Knepper as Grimm in CW Network Cult series

Review by C.J. Bunce

What hidden evil lurks in the hearts of TV producers?  There must be something going around in Hollywood about cults and serial killers.  That is, cults made up of serial killers.  Last month we reviewed the pilot of The Following, starring Kevin Bacon as a has-been detective tracking down a recently escaped serial killer.  It’s four episodes in and so far, so good.  Starting Tuesday on the CW Network another new cult themed series debuts, titled Cult.  We at borg.com previewed the pilot and found both of these new series have enough differences, and enough going for them, to watch and keep watching them both.

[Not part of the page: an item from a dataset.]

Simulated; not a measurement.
{"formula": "CsLiPuSe3", "space_group": "Cmcm", "property": "band gap", "method": {"name": "HSE06, without phonons or spin–orbit coupling", "program": "dft", "known_error": "We have no test on such magnets, and in our tests on four magnetic dioxides of actinides HSE06 missed the measured gap by 0.3 eV on average."}, "notes": ["Whether the gap is direct is judged in the zone of the magnetic cell, which is twice as large as the crystal's primitive cell and folds its bands.", "HSE06 with spin–orbit coupling isn't set up here for magnets.", "Spin–orbit coupling, which is left out, splits a partly filled f shell, and may change this gap markedly.", "The remaining notes are on the crystal's structure and ground state.", "A partly filled 5f shell has several states in r²SCAN, and a calculation can end in one that is up to 0.1 eV per atom above the lowest, with another gap and another ranking of the magnetic orders.", "r²SCAN puts the filled 5f levels of plutonium too high and the empty ones too low, so the real gap may be much wider than r²SCAN's.", "The ground state's band edges weren't searched for again with spin–orbit coupling, so its gap with that may be too wide. The ground state's two gaps alone don't show whether spin–orbit coupling has inverted the bands.", "r²SCAN+rVV10 can choose the wrong magnetic order, or give one to a crystal that really has none."], "caution": "The crystal's structure or ground state is in some doubt; see the notes after the results.", "values": {"band_gap_eV": 1.07, "gap_type": "indirect", "least_direct_gap_eV": 1.36, "band_gap_with_spin_orbit_eV": null}, "structure": {"cell": {"a": 4.259, "b": 15.264, "c": 10.925}, "sites": [["Cs", "4c", 0, 0.2594, 0.25], ["Li", "4c", 0, 0.5398, 0.25], ["Pu", "4a", 0, 0, 0], ["Se", "4c", 0, 0.9504, 0.25], ["Se", "8f", 0, 0.3825, 0.5468]], "relaxed_in": "r²SCAN+rVV10", "starting_structure": "a calculated one from the Open Quantum Materials Database"}, "ground_state": {"method": "r²SCAN+rVV10", "program": "dft", "energy_above_hull_meV_per_atom": 0, "band_gap_eV": 0.43, "band_gap_with_spin_orbit_eV": 0.59, "magnetic_order": "antiferromagnetic", "kind_of_order_is_decided_in_this_method": false}, "notes_on_the_results": {"notes": ["The remaining notes are on the crystal's structure and ground state.", "The ground state's moments on plutonium are the spins alone, without the orbital moments that spin–orbit coupling brings. The real moments on plutonium, and their order, may be quite different, or they may vanish.", "The magnetic order is undecided, since the lowest states are too close to rank with confidence."]}, "run_times": {"this_property": ["HSE06 single point with band energies, 2 runs (24 atoms, 12 k-points, bands at 8 k-points, spin-polarised): 27 to 49 min each on 32 vCPUs (Intel Xeon).", "PBEsol+U single point, 2 runs (24 atoms, 6 k-points, spin-polarised): 46 s to 6.0 min each on 4 vCPUs (Intel Xeon).", "PBEsol+U search for the lowest filling of the orbitals (24 atoms, 6 k-points, spin-polarised, light settings): 8.0 min on 4 vCPUs (Intel Xeon).", "Together these used 42 vCPU-hours."]}}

CW’s Cult offers enough layers of creative theatrics that you’ll want to check it out just to see how the producers introduce a series-within-a-series.  That’s right–Cult is two shows in one.  The series centers on a fictional Warner Bros. production of a TV show called “Cult,” featuring an actor named Roger Reeves (Robert Knepper) who in turn is playing the character of Billy Grimm, a charismatic, religious, rural cult leader.   The fictional “Cult” also stars an actress named Marti Gerritsen (played in real life by Alona Tal) as LAPD detective Kelly Collins.   Formerly close to Grimm, Collins is trying to learn what happened to her sister and her sister’s son, somehow taken under the influence of Grimm’s cult.  Genre fans will instantly recognize Knepper from Heroes, Prison Break, and SGU Stargate Universe, as well as his guest roles on Star Trek: The Next Generation and Star Trek Voyager, and Alona Tal as Veronica’s best pal Meg on Veronica Mars, Jo Harville from Supernatural, and notable guest roles on Monk and Leverage. 

Alona Tal in CW Network Cult series

This series-within-the-series is a quick-paced mystery with a horror twist and altogether pretty fun stuff.  Tal is tough and determined and Knepper brings in just the right amount of creepiness.  And he acts differently when seen outside the series as actor Roger Reeves.  In fact, we hope the producers break out of form at some point to show complete episodes of the inside show.  At times the show-within-the-show looks like it could quickly suck in viewers more than the main plot.  It even includes a bizarre and creepy catch-phrase likely to stick around in genre culture.